Work instructions
Return each line of the entries that mentions the word "angle".

Input material: Begin

Reported measurements

compound & method & value [1/GPa] \\
\hline
C (P63/mmc, in the basal plane): Logarithmic pressure derivative d ln m*/dP of the in-plane cyclotron mass of the majority holes in semimetallic graphite (field along c), hydrostatic pressure 0 to 1.4 GPa; positive means heavier under compression (0.034 m_e at zero pressure, 0.045 m_e at 1.4 GPa); uncertainty 0.06 per GPa & experiment & 0.2 \\
HfS2 (P-3m1, 295 K): Rate at which the natural logarithm of the room-temperature resistivity of semiconducting 1T-HfS2 falls with pressure, -d ln(rho)/dP, from 1 to 18 GPa (positive = resistivity decreases); ascribed to gap narrowing, with carrier density and mobility not separated & experiment & 0.66 \\
Ti2SnC (P63/mmc, powder, 295 K): Initial slope of the relative in-plane lattice constant a/a0 with quasi-hydrostatic pressure (not biaxial strain): linear term of a quadratic fit up to 49 GPa, whose quadratic term is +7.2e-6 per GPa squared; negative means a shrinks under compression & experiment & -0.0017 \\
NbS2 (R3m, 3-layer polytype, along c): Linear compressibility along c (across the layers), -(1/c0) dc/dP, for pressures up to 1 GPa; positive means c shrinks; uncertainty 0.004 per GPa & experiment & 0.011 \\
BS (R-3m, powder, rhombohedral, gamma-GaS type, 300 K): d ln(omega)/dP at P=0, E(4) & experiment & 0.0071 \\
FeSb2 (Pnnm, powder, along c): Linear compressibility of the c axis (Pnnm, c about 3.2 A) under quasi-hydrostatic pressure (not biaxial strain), -(1/c)(dc/dP) from a linear fit over 0.7 to 8.1 GPa; positive means the axis shortens on compression & experiment & 0.00479 \\
Al2SiO5 (P-1): Linear compressibility of kyanite along the intermediate principal axis of the strain ellipsoid, zero-pressure intercept of a fit to 4.56 GPa (positive means shortening under hydrostatic pressure) & experiment & 0.00168 \\
SiO2 (P43212): Zero-pressure slope with hydrostatic pressure of the Si-O-Si angle of alpha-cristobalite divided by its room-pressure value of 146.49 degrees (negative: the angle closes on compression) & experiment & -0.039 \\
Ti2InC (P63/mmc, powder, 295 K): Linear coefficient β of the relative lattice constant c under quasi-hydrostatic pressure, in the fit c/c0 = 1 + βP + γP² from 0 to 53 GPa at room temperature (γ = +1.8e-5 per GPa²); negative means c shrinks on compression & experiment & -0.0025 \\
SiO2 (P41212): Fractional change of the Si-O-Si angle of alpha-cristobalite per GPa of hydrostatic pressure, at zero pressure (negative means the angle closes) & experiment & -0.039 \\
Zr2InC (P63/mmc, powder): Initial slope of the relative in-plane lattice constant a/a0 with quasi-hydrostatic pressure, not uniaxial stress, at room temperature: linear term of the fit a/a0 = 1 - 0.0022 P + 1.6e-5 P^2 (P in GPa, up to 52 GPa); negative means a shrinks under compression & experiment & -0.0022 \\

By experiment, one obtains for Na4P2O7 a melting point of 990 °C.

Measurements on KHS (approximate) yield a melting point of 455 °C.

By experiment, one obtains for RbTiCl4 a melting point of 800 °C.

By experiment, one obtains for Ta2Be17 a melting point of 1980 °C.

By experiment, one obtains for Pd0.895Ru0.105 a melting point of 1580 °C.

Measurements on NO (P21/c) yield a melting point of -164 °C.

Measurements on As2S3 (orpiment) yield a melting point of 315 °C.

By experiment, one obtains for SrF2 (cubic) a melting point of 1450 °C.

Measurements on Se yield a melting point of 220 °C.

By experiment, one obtains for Sm(NO3)3(H2O)6 (triclinic) a melting point of 78 °C.

Measurements on Cu2O (Pn-3m, cubic) yield a melting point of 1240 °C.

Measurements on Mn3Pr2(NO3)12(H2O)24 (R-3, incongruent, transition to lower hydrate) yield a melting point of 81 °C.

Measured properties

Zr (enthalpy of sublimation) was studied experimentally, and its cohesive energy equals 610 kJ/mol.
As measured, Ti (enthalpy of atomisation at 298 K, 298 K) is found to have a cohesive energy of 469 kJ/mol.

Experiments find that KCa4Si8O20F(H2O)8 (P4/mnc, fluorapophyllite) has a unit cell of a = 8.969 Å, c = 15.706 Å.

Experiment gives NiAs2 (orthorhombic, polymorph with a = 4.790 A) a unit cell of c = 3.537 Å.

Experiment gives YbSe1.5 (Fm-3m, film, rock salt) a unit cell of a = 5.65 Å.

Experiment gives K6Cu2B4P8O28(OH)6 (monoclinic) a unit cell of a = 9.618 Å, b = 17.55 Å, c = 9.42 Å.

Experiments find that Nd2PbSe4 (β, tetragonal) has a unit cell of a = 8.21 Å, c = 11.2 Å.

Experiments find that KBe2BO3F2 (R32) has a unit cell of a = 4.427 Å, c = 18.744 Å.

Experiments find that HgO2 (β) has a unit cell of a = 6.08 Å, b = 6.01 Å, c = 4.8 Å.

Experiments find that Ti0.258Ni0.242Al0.500 (298 K) has a unit cell of a = 11.9 Å.

Experiments find that KPtCl3(NH3)(H2O) has a unit cell of a = 4.572 Å, b = 21.025 Å, c = 8.125 Å.

Experiment gives Tm2S3 (δ) a unit cell of a = 17.363 Å, b = 3.96 Å, c = 10.039 Å.

Experiment gives ZrH1.5 (δ, face-centered cubic, phase range ZrH1.44 to ZrH1.56, 298 K) a unit cell of a = 4.78 Å.

Experiments find that NbC (cubic) has a unit cell of a = 4.471 Å.

Experiment gives Bi2InNbO7 (Fd-3m, cubic pyrochlore, nominal composition) a unit cell of a = 10.792 Å.

Experiment gives AgCd (bcc-type, more or less ordered) a unit cell of a = 3.32 Å.

Experiment gives Li4Sr3Nb6O20 (I4/mmm, Ruddlesden-Popper type) a unit cell of a = 3.953 Å, c = 26.041 Å.

Experiments find that Hg2AlF5(H2O)2 (I4cm) has a unit cell of a = 9.353 Å, c = 7.241 Å.

Experiment gives CeB6 (Pm-3m, D2_1 (CaB6 type)) a unit cell of a = 4.13 Å.

Experiment gives Co1.4Mo6Se8 (R-3, rhombohedral, hexagonal axes) a unit cell of a = 9.69 Å, c = 11.1 Å.

Experiments find that LaAl2 (Fd-3m, MgCu2 type) has a unit cell of a = 8.13 Å.

Experiments find that Ca3Fe2(SiO4)3 (Ia-3d, andradite) has a unit cell of a = 12.059 Å.

Experiments find that BaAl1.5ErSi2.5O1.5N5.5 (hexagonal) has a unit cell of a = 6.103 Å, c = 9.943 Å.

Experiment gives CaFe2O4 (CaFe2O4 type) a unit cell of a = 9.23 Å, b = 10.705 Å, c = 3.024 Å.

Experiment gives UO3 (P-3m1, α) a unit cell of a = 3.95 Å, c = 4.157 Å.

Experiment gives CdSnP2 (I-42d, chalcopyrite, 298 K) a unit cell of a = 5.9 Å, c = 11.518 Å.

Experiment gives Bi2Sr2.33Ca0.67Cu2O8 (subcell of incommensurate superstructure, oxygen content 8+delta) a unit cell of a = 5.399 Å, b = 5.414 Å, c = 30.904 Å.

Experiment gives Mg3Si4O10(OH)2 (talc) a unit cell of c = 9.469 Å.

Experiments find that AgGaGe5Se12 (orthorhombic) has a unit cell of c = 7.136 Å.

Experiment gives BaFe1.95Cr0.05As2 (I4/mmm, powder, ThCr2Si2 type, tetragonal, 298 K) a unit cell of a = 3.962 Å, c = 13.076 Å.

Experiments find that PuC2 (I4/mmm, CaC2 type) has a unit cell of a = 3.63 Å, c = 6.094 Å.

Experiments find that UO2(OH)2 (γ) has a unit cell of a = 5.56 Å, b = 5.522 Å, c = 6.416 Å.

Experiments find that CsPF6 (Fm-3m, cubic) has a unit cell of a = 8.228 Å.

Experiments find that RbBO2 (293 K) has a unit cell of a = 13.157 Å, c = 7.743 Å.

For plutonium monocarbide (PuC), the bandgap is zero. Plutonium is a metal (E_g = 0 eV). What is the bandgap of UPt2? It has none, as it is a metal. Pt2Y is a metallic conductor, and has no bandgap. For cesium chloroplatinate (Cs2PtCl6), E_g = 2.16 eV. What is the bandgap of Pt3In2? It has none, as it is a metal. Pt3Y7 has a bandgap of 0 eV. It is a metal. Platinum manganese (MnPt) has a bandgap of 0 eV. It is a metal. PtTe has no bandgap: it is a metal. SmPt2Si2 has no bandgap: it is a metal.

{"formula": "BaBi4Ti4O15 (orthorhombic)", "source": "measured", "ferroelectric Curie temperature [K]": 668}
{"formula": "Pb3Fe2WO9 (ceramic)", "source": "measured", "ferroelectric Curie temperature [K]": 178}
{"formula": "RbH2PO4", "source": "measured", "ferroelectric Curie temperature [K]": 147}
{"formula": "Mg3B7O13Cl (boracite, -43m to mm2 transition, first order)", "source": "measured", "ferroelectric Curie temperature [K]": 538}
{"formula": "BaTiO3 (cubic to tetragonal transition)", "source": "measured", "ferroelectric Curie temperature [K]": 415}
{"formula": "BaTiO3 (tetragonal to paraelectric cubic)", "source": "measured", "ferroelectric Curie temperature [K]": 395}
{"formula": "HCl (solid)", "source": "measured", "ferroelectric Curie temperature [K]": 98}
{"formula": "Rb2ZnCl4 (improper, incommensurate to commensurate lock-in transition)", "source": "measured", "ferroelectric Curie temperature [K]": 192}
{"formula": "Nd0.55Y0.45MnO3 (approximate, onset of cycloidal spin order)", "source": "measured", "ferroelectric Curie temperature [K]": 24}
{"formula": "BaTiO3 (perovskite)", "source": "measured", "ferroelectric Curie temperature [K]": 395}
{"formula": "Sr0.56Ba0.44MnO3 (P4mm, tetragonal perovskite, approximate, quoted for x = 0.44 and 0.45 together)", "source": "measured", "ferroelectric Curie temperature [K]": 350}
{"formula": "Sr0.5Ba0.5Nb2O6", "source": "measured", "ferroelectric Curie temperature [K]": 388}
{"formula": "Ni3B7O13I (boracite, improper ferroelectric, cubic to orthorhombic on cooling)", "source": "measured", "ferroelectric Curie temperature [K]": 64}
{"formula": "PbFe0.5Nb0.5O3 (ceramic, perovskite, modified with 1 wt% Li2CO3, on cooling)", "source": "measured", "ferroelectric Curie temperature [K]": 369}
{"formula": "Ge0.94Sn0.06Te (rhombohedral to cubic NaCl transition, approximate)", "source": "measured", "ferroelectric Curie temperature [K]": 620}
{"formula": "LiNbO3 (stoichiometric composition)", "source": "measured", "ferroelectric Curie temperature [K]": 1466}
{"formula": "BaTiO3 (cubic to tetragonal, first order)", "source": "measured", "ferroelectric Curie temperature [K]": 393}
{"formula": "BaTiO3 (ceramic, perovskite, at 1 MHz, over 90% dense)", "source": "measured", "ferroelectric Curie temperature [K]": 393}
{"formula": "Sr0.6Ba0.4Nb2O6", "source": "measured", "ferroelectric Curie temperature [K]": 351}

Input material: End

Task response
SiO2 (P43212): Zero-pressure slope with hydrostatic pressure of the Si-O-Si angle of alpha-cristobalite divided by its room-pressure value of 146.49 degrees (negative: the angle closes on compression) & experiment & -0.039 \\
SiO2 (P41212): Fractional change of the Si-O-Si angle of alpha-cristobalite per GPa of hydrostatic pressure, at zero pressure (negative means the angle closes) & experiment & -0.039 \\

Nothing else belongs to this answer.